Us readers coming from the last few issues in this story are privy to an important piece of information that the other characters don’t have. Jurgens uses dramatic irony to perfection here. It frustrates us knowing what’s going on, but seeing the other characters stumble to reach that conclusion. It’s elating to see them finally reach the level of knowledge we have. Once they do, they’re hit with the full gravity of the situation, making it even tenser for the reader.
Jurgens does a great job with the dual narrative of the story in what’s going on with Batman and Terry. When one scene ends with Batman, the next scene with Terry picks up. Towards the middle of the issue, there’s a page of Terry out of costume perfectly balancing Batman’s scenes surrounding it. Leonardi’s art here really stands out, with some of the most detailed close-up shots of an old Bruce Wayne’s scowl that we’ve seen in this run. In one scene where Terry and Bruce get into an argument, the art is what sells the scene for me. Terry’s facial expressions switch from offended to annoyed, whereas Bruce keeps the same scowl. Leonardi draws his scowls from different angles, and they make the scene even more dynamic.
Duality is a really important theme in this story line, as one of the main villains of the story is a speedster that can split into two, appropriately named The Splitt. The speedster is collecting parts and robbing places, but the two halves of him have slightly different ideals. One side doesn’t want to hurt anyone, but the other side is fine with injuring or killing anyone who interrupts. Once again Jurgens and Leonardi work together to paint a picture of duality. Majority of the panels this issue only focus on 2 characters, with a few exceptions. Panels with Batman and The Splitt are drawn in a way where Batman is standing nearly in the center of the panel with both Splitts on either side of him. It creates this image of Batman being the barrier that divides the two Splitts and it looks phenomenal.

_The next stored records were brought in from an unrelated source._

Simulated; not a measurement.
{"formula": "Mo2O3", "space_group": "R-3c", "property": "shifts of the vibrations at Γ with pressure", "method": {"name": "harmonic modes at Γ, from force constants by displacements in r²SCAN+U, in cells with 2% less and more volume, with the shape and atoms relaxed, in the same magnetic order", "program": "The DFT code, with our own scripts for the modes and their slopes", "known_error": "We haven't tested a magnet's slopes against measurement, but in 14 insulators without moments, half of 62 measured slopes, all under 10 cm⁻¹ per GPa, were met within 0.4."}, "notes": ["A Grüneisen parameter is −d ln ν/d ln V, and a slope is that times the frequency over the bulk modulus, both at zero pressure and 0 K.", "Polar modes are taken at their transverse frequencies.", "In our tests, two codes' Grüneisen parameters differed by up to 0.15 for lines above 170 cm⁻¹, and mostly by up to 0.4 for those from 90 to 150, and none under 90 was compared.", "The remaining notes are on the crystal's structure and ground state.", "The gap in r²SCAN+U may be too narrow, but a U on Mo or W can also open a gap in a crystal that is really a metal.", "r²SCAN+U can choose the wrong magnetic order, or give one to a crystal that really has none."], "caution": "The crystal's structure or ground state is in some doubt; see the notes after the results.", "structure": {"cell": {"a": 5.293, "c": 14.885}, "sites": [["Mo", "12c", 0, 0, 0.1546], ["O", "18e", 0.3099, 0, 0.25]], "relaxed_in": "r²SCAN+U (U = 2.7 eV on Mo)", "starting_structure": "a calculated one from the Open Quantum Materials Database"}, "values": {"highest_mode_slope_cm-1_per_GPa": 5.7, "highest_mode_gruneisen_parameter": 1.7, "least_gruneisen_parameter_of_modes_from_50_cm-1": -1.15, "modes": [{"frequency_cm-1": 180, "symmetry": "Eg", "allowed_in": "Raman", "gruneisen_parameter": -1.15, "slope_cm-1_per_GPa": -1.1, "kinetic_energy_and_motion": "Mo 88%"}, {"frequency_cm-1": 191, "symmetry": "A2g", "allowed_in": "neither Raman nor infrared", "gruneisen_parameter": 1.17, "slope_cm-1_per_GPa": 1.1, "kinetic_energy_and_motion": "Mo 96%"}, {"frequency_cm-1": 193, "symmetry": "A1g", "allowed_in": "Raman", "gruneisen_parameter": -0.16, "slope_cm-1_per_GPa": -0.2, "kinetic_energy_and_motion": "Mo 90%"}, {"frequency_cm-1": 215, "symmetry": "Eu", "allowed_in": "infrared", "gruneisen_parameter": 1.01, "slope_cm-1_per_GPa": 1.1, "kinetic_energy_and_motion": "Mo 94%"}, {"frequency_cm-1": 251, "symmetry": "Eg", "allowed_in": "Raman", "gruneisen_parameter": 0.49, "slope_cm-1_per_GPa": 0.6, "kinetic_energy_and_motion": "Mo 91%"}, {"frequency_cm-1": 299, "symmetry": "A1u", "allowed_in": "neither Raman nor infrared", "gruneisen_parameter": 1.17, "slope_cm-1_per_GPa": 1.8, "kinetic_energy_and_motion": "Mo 100%"}, {"frequency_cm-1": 336, "symmetry": "Eg", "allowed_in": "Raman", "gruneisen_parameter": 0.65, "slope_cm-1_per_GPa": 1.1, "kinetic_energy_and_motion": "O 87%"}, {"frequency_cm-1": 364, "symmetry": "Eu", "allowed_in": "infrared", "gruneisen_parameter": 0.54, "slope_cm-1_per_GPa": 1.0, "kinetic_energy_and_motion": "O 94%"}, {"frequency_cm-1": 364, "symmetry": "A2u", "allowed_in": "infrared", "gruneisen_parameter": 0.16, "slope_cm-1_per_GPa": 0.3, "kinetic_energy_and_motion": "O 90%"}, {"frequency_cm-1": 383, "symmetry": "A2g", "allowed_in": "neither Raman nor infrared", "gruneisen_parameter": 0.61, "slope_cm-1_per_GPa": 1.2, "kinetic_energy_and_motion": "O 96%"}, {"frequency_cm-1": 449, "symmetry": "A1g", "allowed_in": "Raman", "gruneisen_parameter": 1.54, "slope_cm-1_per_GPa": 3.6, "kinetic_energy_and_motion": "O 90%; stretches Mo–O"}, {"frequency_cm-1": 475, "symmetry": "Eg", "allowed_in": "Raman", "gruneisen_parameter": 1.6, "slope_cm-1_per_GPa": 3.9, "kinetic_energy_and_motion": "O 94%; stretches Mo–O"}, {"frequency_cm-1": 478, "symmetry": "Eu", "allowed_in": "infrared", "gruneisen_parameter": 1.38, "slope_cm-1_per_GPa": 3.4, "kinetic_energy_and_motion": "O 85%, Mo 15%; stretches Mo–O"}, {"frequency_cm-1": 505, "symmetry": "A2u", "allowed_in": "infrared", "gruneisen_parameter": 2.63, "slope_cm-1_per_GPa": 6.8, "kinetic_energy_and_motion": "O 90%; stretches Mo–O"}, {"frequency_cm-1": 540, "symmetry": "Eg", "allowed_in": "Raman", "gruneisen_parameter": 2.04, "slope_cm-1_per_GPa": 5.7, "kinetic_energy_and_motion": "O 97%; stretches Mo–O"}, {"frequency_cm-1": 568, "symmetry": "A1u", "allowed_in": "neither Raman nor infrared", "gruneisen_parameter": 0.85, "slope_cm-1_per_GPa": 2.5, "kinetic_energy_and_motion": "O 100%; stretches Mo–O"}, {"frequency_cm-1": 587, "symmetry": "Eu", "allowed_in": "infrared", "gruneisen_parameter": 2.05, "slope_cm-1_per_GPa": 6.2, "kinetic_energy_and_motion": "O 96%; stretches Mo–O"}, {"frequency_cm-1": 650, "symmetry": "A2g", "allowed_in": "neither Raman nor infrared", "gruneisen_parameter": 1.7, "slope_cm-1_per_GPa": 5.7, "kinetic_energy_and_motion": "O 100%; stretches Mo–O"}], "bulk_modulus_GPa": 195, "percent_change_of_axes_for_1_percent_of_volume": {"a": 0.42, "c": 0.15}}, "ground_state": {"method": "r²SCAN+U", "program": "dft", "energy_above_hull_meV_per_atom": 0, "magnetic_order": "antiferromagnetic"}, "notes_on_the_results": {"notes": ["A separate calculation of its harmonic spectrum, by frozen waves, found no imaginary mode at its own wavevectors.", "The remaining notes are on the crystal's structure and ground state.", "The crystal's relaxation moved far from the starting structure.", "The lowest calculated mixture of competing phases rests on the fitted energy of Mo, with which that metal's compounds are usually off by 0.1 eV for each of its atoms, and seldom by over 0.3. Alloys and other metal-rich compounds of Mo are left out in r²SCAN+U, and one of them might lower the mixture.", "A U works against bonds between atoms of Mo or W, and favours moments in their place. In this crystal, atoms of Mo or W have moments, and their polyhedra share edges or faces. Not all such neighbours really bond. But if these do, their moments, their couplings and the gap may be false, and a form with shorter bonds may be more stable. An oxide may also seem much more stable than it is: of 36 with such moments, the U lowered the energy above the hull in 28, and by over 100 meV per atom in 11."]}, "run_times": {"this_property": ["r²SCAN+U relaxation in a fixed cell, 7 runs (10 atoms, 7×7×7 k-mesh, spin-polarised): from 9 s (2 steps) to 17 s (3 steps) on 16 vCPUs (AMD EPYC), summing to 86 s.", "r²SCAN+U finite-difference Γ-point phonons with their ground state, 3 runs (10 atoms, 108 k-points, spin-polarised): 63 to 70 s each on 16 vCPUs, summing to 3.4 min.", "Together these used 77 vCPU-minutes."]}}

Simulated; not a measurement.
{"material": "amorphous Si₅₆La₂₇Al₁₇ oxynitride with 30% N", "family": "silicate, aluminate and oxynitride glasses", "design": {"Al": 17, "Mg": 0, "Sr": 0, "La": 27, "Y": 0, "Sc": 0, "Ta": 0, "Ti": 0, "nitrogen": 30}, "nominal_atomic_percent": {"Si": 21.98, "La": 10.6, "Al": 6.67, "O": 42.53, "N": 18.23}, "method": "One small cell of this glass, which a learned potential quenched from the melt. r²SCAN in the DFT code relaxed the atoms without spin, in a cell whose volume the potential had set, and HSE06 was run on the result. A gap lies between a cell's highest filled and lowest empty levels at Γ, so tail and defect states count. The formation energy is from the elements' crystals and O₂ and N₂ molecules, with no correction. The quench is many orders of magnitude faster than any real melt's, and the glass has no hydrogen or pores, so a deposited film may be denser or lighter. This composition may crystallise, unmix or lose nitrogen when it is really melted.", "check_against_measurements": "None of these values has been checked against measurements.", "atoms_in_the_cell": {"Al": 5, "La": 8, "N": 15, "O": 33, "Si": 18}, "shows_crystalline_order": false, "formation_energy_ev_per_atom": -2.579, "r2scan_gap_ev": 3.647, "hse06_gap_ev": 4.741, "relaxation": {"converged": true, "steps": 9, "energy_change_ev": -0.135, "largest_force_left_ev_per_angstrom": 0.03}, "structure_from_the_learned_potential": {"cubic_cell_side_angstrom": 10.221, "positions_angstrom": {"Al": [[8.593, 7.569, 4.45], [6.869, 0.226, 4.152], [3.251, 4.398, 1.928], [0.884, 7.144, 6.013], [1.456, 9.667, 9.295]], "La": [[7.712, 2.928, 9.04], [1.676, 3.763, 5.662], [0.917, 5.872, 9.49], [5.19, 1.406, 1.456], [9.575, 0.134, 6.322], [5.9, 7.573, 1.055], [6.59, 7.188, 7.371], [4.472, 1.995, 7.734]], "N": [[4.908, 5.955, 4.543], [0.338, 8.19, 9.28], [2.111, 6.69, 4.576], [6.341, 3.915, 4.343], [3.401, 2.788, 1.019], [8.547, 2.029, 1.207], [9.874, 6.786, 3.2], [7.24, 6.213, 2.646], [0.523, 5.557, 6.871], [2.462, 0.238, 3.373], [0.942, 2.455, 2.398], [0.751, 2.906, 10.157], [1.914, 0.319, 0.681], [9.782, 3.105, 7.657], [7.494, 8.564, 9.388]], "O": [[4.17, 8.52, 4.125], [1.619, 8.661, 6.579], [8.82, 6.869, 0.62], [1.843, 5.515, 2.009], [3.1, 9.466, 8.517], [5.344, 3.749, 9.26], [6.632, 2.838, 6.887], [8.711, 4.005, 5.548], [3.574, 0.06, 6.01], [6.064, 0.905, 9.538], [8.165, 5.25, 7.965], [4.567, 5.361, 1.161], [9.369, 4.581, 1.504], [9.769, 0.342, 3.205], [4.045, 3.636, 6.029], [0.687, 0.747, 8.349], [9.611, 8.003, 5.787], [5.491, 6.415, 9.279], [9.199, 9.494, 0.99], [8.135, 0.687, 8.069], [7.749, 1.558, 4.903], [5.155, 0.716, 4.022], [7.177, 0.129, 2.403], [3.957, 7.618, 6.51], [3.53, 3.83, 3.583], [2.237, 2.723, 7.787], [5.937, 9.48, 7.451], [4.239, 9.381, 1.516], [7.574, 8.99, 4.674], [7.498, 6.379, 5.24], [3.058, 5.334, 9.209], [0.869, 1.608, 5.071], [1.909, 8.078, 2.095]], "Si": [[4.669, 4.225, 4.665], [2.626, 9.535, 1.859], [6.589, 5.64, 4.096], [8.834, 6.057, 2.061], [4.573, 5.116, 9.724], [9.07, 8.35, 10.056], [0.807, 2.383, 8.503], [6.917, 9.992, 8.641], [9.891, 3.021, 1.348], [3.806, 10.1, 4.382], [3.742, 7.14, 4.898], [3.126, 8.994, 6.993], [1.925, 2.033, 0.951], [7.353, 3.053, 5.445], [1.38, 6.775, 2.983], [9.316, 4.618, 7.0], [8.709, 0.497, 1.9], [0.961, 1.159, 3.512]]}}, "structure_relaxed_by_dft": {"cubic_cell_side_angstrom": 10.221, "positions_angstrom": {"Al": [[8.586, 7.559, 4.399], [6.844, 0.174, 4.183], [3.25, 4.398, 1.938], [0.881, 7.155, 5.949], [1.444, 9.674, 9.297]], "La": [[7.692, 2.961, 9.042], [1.668, 3.769, 5.612], [0.881, 5.82, 9.407], [5.273, 1.455, 1.474], [9.588, 0.089, 6.349], [5.946, 7.586, 1.028], [6.572, 7.207, 7.328], [4.45, 2.026, 7.746]], "N": [[4.959, 5.985, 4.568], [0.329, 8.187, 9.279], [2.136, 6.707, 4.552], [6.326, 3.907, 4.365], [3.425, 2.757, 1.096], [8.539, 2.017, 1.238], [9.888, 6.776, 3.157], [7.259, 6.19, 2.638], [0.485, 5.571, 6.777], [2.458, 0.227, 3.371], [0.938, 2.432, 2.431], [0.798, 2.856, 10.195], [1.918, 0.295, 0.687], [9.777, 3.218, 7.798], [7.483, 8.582, 9.348]], "O": [[4.194, 8.538, 4.123], [1.595, 8.646, 6.598], [8.768, 6.867, 0.586], [1.85, 5.504, 2.001], [3.101, 9.475, 8.52], [5.316, 3.752, 9.295], [6.582, 2.808, 6.881], [8.714, 3.913, 5.572], [3.543, 0.062, 6.015], [6.041, 0.922, 9.51], [8.12, 5.287, 7.91], [4.567, 5.36, 1.166], [9.392, 4.577, 1.421], [9.773, 0.304, 3.222], [4.029, 3.713, 6.068], [0.705, 0.77, 8.34], [9.638, 8.054, 5.684], [5.481, 6.423, 9.268], [9.172, 9.487, 0.986], [8.161, 0.723, 8.102], [7.728, 1.501, 4.938], [5.141, 0.727, 4.04], [7.187, 0.09, 2.44], [3.948, 7.636, 6.504], [3.515, 3.902, 3.623], [2.224, 2.77, 7.78], [5.971, 9.533, 7.402], [4.275, 9.392, 1.516], [7.476, 8.907, 4.712], [7.585, 6.31, 5.237], [3.043, 5.351, 9.224], [0.857, 1.573, 5.1], [1.973, 8.065, 2.086]], "Si": [[4.667, 4.263, 4.697], [2.662, 9.529, 1.86], [6.632, 5.629, 4.11], [8.846, 6.042, 2.021], [4.558, 5.136, 9.731], [9.057, 8.354, 10.047], [0.813, 2.402, 8.528], [6.919, 10.03, 8.615], [9.903, 2.995, 1.35], [3.795, 10.105, 4.39], [3.766, 7.16, 4.883], [3.104, 8.998, 6.997], [1.945, 2.001, 1.002], [7.339, 3.003, 5.456], [1.4, 6.769, 2.956], [9.291, 4.637, 6.981], [8.708, 0.48, 1.927], [0.951, 1.133, 3.542]]}}, "run_times": ["a learned potential's quench at 7 K/ps in LAMMPS, 4 melts to a run, 4 runs (400 atoms): 4,439 to 5,002 s each on 4 vCPUs (AMD EPYC).", "a learned potential's quench of 6 small cells in LAMMPS (79 atoms): 218 s on 4 vCPUs (AMD EPYC).", "r²SCAN relaxation, 6 runs (79 atoms): 48 to 125 s each on 16 vCPUs (Intel Xeon).", "r²SCAN single point, 6 runs (79 atoms): 10 to 25 s each on 16 vCPUs (Intel Xeon).", "HSE06 single point, 6 runs (79 atoms): 18 to 32 s each on 16 vCPUs (Intel Xeon)."]}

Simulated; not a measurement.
{"formula": "ScRh5Zn4", "space_group": "P4/mmm", "property": "optical response and colour of a metal", "method": {"name": "r²SCAN", "program": "dft", "known_error": "In our tests on 21 metals, its reflectance near 633 nm missed the measured one by 4 percentage points in the median, but by 19 to 28 in copper, TiN and AuAl₂, and in an earlier test by 38 in VN."}, "notes": ["The spectrum is that of independent particles, without local fields or spin–orbit coupling. The free electrons' damping isn't calculated, but taken as 0.1 eV. The transitions between bands are smeared by 0.1 eV, and their lifetimes, which would smooth peaks and dips, are left out.", "A reflectance is a flat surface's at normal incidence, and the colour is that of its mirror reflection in daylight. They and ε are means over polarisations. The film is free-standing and has that mean ε, and the sunlight is AM1.5G. The sphere is far smaller than the wavelength, and a value for a range is a mean over photon energy.", "The lowest plasmon is taken as the first energy at which ε₁ rises through zero with an ε₂ under 2, or under 5 if that zero is sharp. The strongest peak of energy loss can lie far higher. Over 8 eV ε₁ often grazes zero, so the plasmon can be many eV wide, and another zero could have counted. Its energy hasn't been tested against measurement."], "values": {"unscreened_plasma_energy_of_free_electrons_eV": 5.74, "least_unscreened_plasma_energy_over_polarisations_eV": 5.03, "polarisation_of_plasmon_and_onset": "across c", "lowest_plasmon_eV": 12.67, "interband_onset_eV": null, "reflectance_percent": {"450 nm": 47, "550 nm": 50, "633 nm": 51, "650 nm": 52}, "permittivity_at_633_nm": {"ε1": -1.8, "ε2": 14}, "interband_ε2": {"0.5 eV": 42, "0.75 eV": 35, "1 eV": 25, "1.25 eV": 17, "1.5 eV": 14, "2 eV": 14, "3 eV": 12, "5 eV": 8.6}, "plasmonic_quality_−ε1/ε2_at_633_nm": 0.12, "colour_CIELAB": {"L*": 76, "a*": -1, "b*": 3, "C*": 3}, "sunlight_absorbed_by_an_opaque_piece_percent": 39, "daylight_through_a_10_nm_film_percent": 30, "width_of_hyperbolic_range_eV": 0.0, "absorption_of_a_small_sphere_in_water_um2_per_um3": {"400 to 700 nm": 19, "700 to 1350 nm": 6.7}, "mean_interband_ε2_from_800_to_2500_nm": 26}, "structure": {"cell": {"a": 3.063, "c": 14.82}, "sites": [["Sc", "1a", 0, 0, 0], ["Rh", "1d", 0.5, 0.5, 0.5], ["Rh", "2h", 0.5, 0.5, 0.1088], ["Rh", "2h", 0.5, 0.5, 0.3038], ["Zn", "2g", 0, 0, 0.2085], ["Zn", "2g", 0, 0, 0.4024]], "relaxed_in": "r²SCAN", "starting_structure": "a calculated one from the Alexandria database"}, "ground_state": {"method": "r²SCAN", "program": "dft", "energy_above_hull_meV_per_atom": 33, "magnetic_order": "none"}, "notes_on_the_results": {"notes": ["The free electrons' plasma energy is 5.74 eV (6.1 across c and 5.0 along c). The plasmon is given for light polarised across c, where the crystal conducts best. That polarisation's ε₁ first rises through zero at 4.01 eV, but with an ε₂ of 8.4 that is too damped to count as a plasmon. The lowest zero that is sharp, or has little loss, is the plasmon at 12.67 eV.", "For light polarised across c, the ε₂ of the transitions between bands is already over 1 at 0.3 eV, the lowest energy that is looked at, so no onset is given. A clear window, in which it stays under 1 just above the plasmon, is looked for only where the plasmon lies under 5 eV.", "At 633 nm, depending on the polarisation, it reflects 52% across c and 49% along c, a contrast of 3 points.", "The absorption of a small sphere of it in water has no strong, clear peak between 0.5 and 5 eV, but rises to 48 μm² per μm³ by 5 eV. The sphere's plasmon needs ε₁ near −3.5 and a small ε₂.", "From 7.68 eV to 7.84 eV, ε₁ is negative for one polarisation and positive for another, and that is the widest of several such stretches. But to count as hyperbolic it has to be larger in size than ε₂ in both, and no such range is 0.05 eV wide. Within that stretch it comes nearest at 7.75 eV, where ε is 0.17 + 3.7i across c and −0.15 + 3.8i along c."]}, "run_times": {"this_property": ["r²SCAN single point with independent-particle optics (10 atoms, 392 k-points, 148 bands, k·p interpolation between the k-points): 2.4 min on 4 vCPUs (AMD EPYC)."]}}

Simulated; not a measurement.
{"formula": "Ba3ZrF10", "space_group": "Cmcm", "property": "dielectric response", "method": {"name": "r²SCAN perturbation theory, at 0 K", "program": "dft", "known_error": "In our tests against measurements, in r²SCAN, electronic permittivities under 5, in transition metals' compounds, were typically 10% off (4 crystals), and static ones under 20 were 4% off (85, mostly measured at room temperature)."}, "notes": ["The indices and the reflectance, at normal incidence, hold well below the gap and above the vibrations, and the polarisability is by Clausius and Mossotti's relation. A single permittivity is a mean over directions, and the single index and the reflectance follow from the mean electronic permittivity. The principal indices are listed lowest first, and the birefringence is their spread.", "Tensors have x along a and y in the plane of a and b, and a Born tensor is that of the atom at its site's listed position, with a row for each direction of the field. An element's sites are numbered in the structure's order.", "The listed frequencies are harmonic, at Γ and transverse, with each degenerate set given once. Stability away from Γ wasn't calculated.", "The remaining notes are on the crystal's structure and ground state.", "The gap of a halide in r²SCAN is typically 25 to 35% too narrow, by our tests."], "structure": {"cell": {"a": 10.989, "b": 13.303, "c": 6.093}, "sites": [["Ba", "4c", 0, 0.1116, 0.25], ["Ba", "8g", 0.2139, 0.3882, 0.25], ["Zr", "4c", 0, 0.6795, 0.25], ["F", "8e", 0.1386, 0, 0], ["F", "8f", 0, 0.3979, 0.0404], ["F", "8g", 0.1628, 0.5955, 0.25], ["F", "16h", 0.1171, 0.2313, 0.5399]], "relaxed_in": "r²SCAN", "starting_structure": "a calculated one from the Materials Project"}, "values": {"static_permittivity": 10.8, "electronic_permittivity": 2.45, "ionic_permittivity": 8.38, "refractive_index": 1.57, "principal_refractive_indices": [1.548, 1.569, 1.578], "birefringence": 0.029, "reflectance_below_the_gap": 0.049, "electronic_polarisability_Å3_per_formula_unit": 17.3, "static_permittivity_tensor": [[8.29, 0, 0], [0, 9.24, 0], [0, 0, 15.0]], "electronic_permittivity_tensor": [[2.46, 0, 0], [0, 2.4, 0], [0, 0, 2.49]], "born_charges_e": [{"site": "Ba1", "mean": 2.68, "tensor": [[2.54, 0, 0], [0, 2.68, 0], [0, 0, 2.82]]}, {"site": "Ba2", "mean": 2.69, "tensor": [[2.87, -0.05, 0], [0.09, 2.55, 0], [0, 0, 2.64]]}, {"site": "Zr", "mean": 4.56, "tensor": [[4.5, 0, 0], [0, 4.23, 0], [0, 0, 4.95]]}, {"site": "F1", "mean": -1.34, "tensor": [[-1.39, 0, 0], [0, -1.31, -0.07], [0, -0.04, -1.32]]}, {"site": "F2", "mean": -1.23, "tensor": [[-1.14, 0, 0], [0, -0.89, -0.37], [0, -0.43, -1.67]]}, {"site": "F3", "mean": -1.22, "tensor": [[-1.42, 0.5, 0], [0.52, -1.28, 0], [0, 0, -0.98]]}, {"site": "F4", "mean": -1.25, "tensor": [[-1.21, 0.26, 0.15], [0.26, -1.27, -0.27], [0.16, -0.24, -1.28]]}], "infrared_active_frequencies_cm-1": [41, 71, 87, 88, 105, 111, 115, 129, 138, 144, 153, 179, 221, 222, 224, 233, 239, 274, 278, 282, 295, 302, 302, 341, 349, 362, 365, 378, 412, 414, 438, 540], "permittivity_that_each_adds": [1.57, 0.03, 0.78, 0.0, 1.14, 0.04, 0.67, 0.58, 0.08, 0.08, 0.37, 0.57, 0.44, 0.01, 0.59, 0.14, 0.01, 0.23, 0.0, 0.07, 0.13, 0.32, 0.04, 0.0, 0.03, 0.02, 0.01, 0.03, 0.13, 0.07, 0.21, 0.01], "other_optical_frequencies_cm-1": [39, 53, 65, 71, 82, 83, 86, 91, 94, 104, 108, 124, 130, 133, 134, 135, 142, 142, 151, 164, 175, 207, 215, 218, 223, 230, 241, 246, 255, 258, 264, 276, 281, 288, 295, 304, 305, 320, 330, 351, 358, 363, 365, 370, 376, 416, 423, 450, 539], "highest_polar_longitudinal_frequency_cm-1": 548}, "ground_state": {"method": "r²SCAN", "program": "dft", "energy_above_hull_meV_per_atom": 3, "magnetic_order": "none"}, "notes_on_the_results": {"notes": ["Of the 8.38 that the ions add to the mean permittivity, 1.57 comes from the vibration at 41 cm⁻¹ (kinetic energy 97% F), 1.14 from that at 105 cm⁻¹ (42% Ba, 39% F and 20% Zr) and 0.78 from that at 87 cm⁻¹ (78% Ba and 17% F). The polar vibrations' mean frequency, weighted by what each adds and taken over inverse squares, is 80 cm⁻¹.", "The lowest optical vibration's kinetic energy is 73% Ba and 27% F, and the highest one's 97% F.", "The structure's symmetry forbids piezoelectricity."]}, "run_times": {"this_property": ["r²SCAN DFPT Γ-point phonons, permittivity and Born charges with their ground state (28 atoms, 24 k-points, further k-points of its own for the field's response): 1.9 min on 16 vCPUs (Intel Xeon)."]}}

The issue ends with a two for one gut-punch ending that has me intrigued about where the book is going to go next. Jurgens is setting up this amazing future of the DCU and without other books taking place at the same time, there’s no trying to wonder where this takes place in continuity as is the problem with some of the other Batman titles. The advantage of this title is the fact that it’s a self-contained book and it makes it new reader-friendly.
Batman Beyond #34
Batman Beyond #34 is another strong issue in a solid run.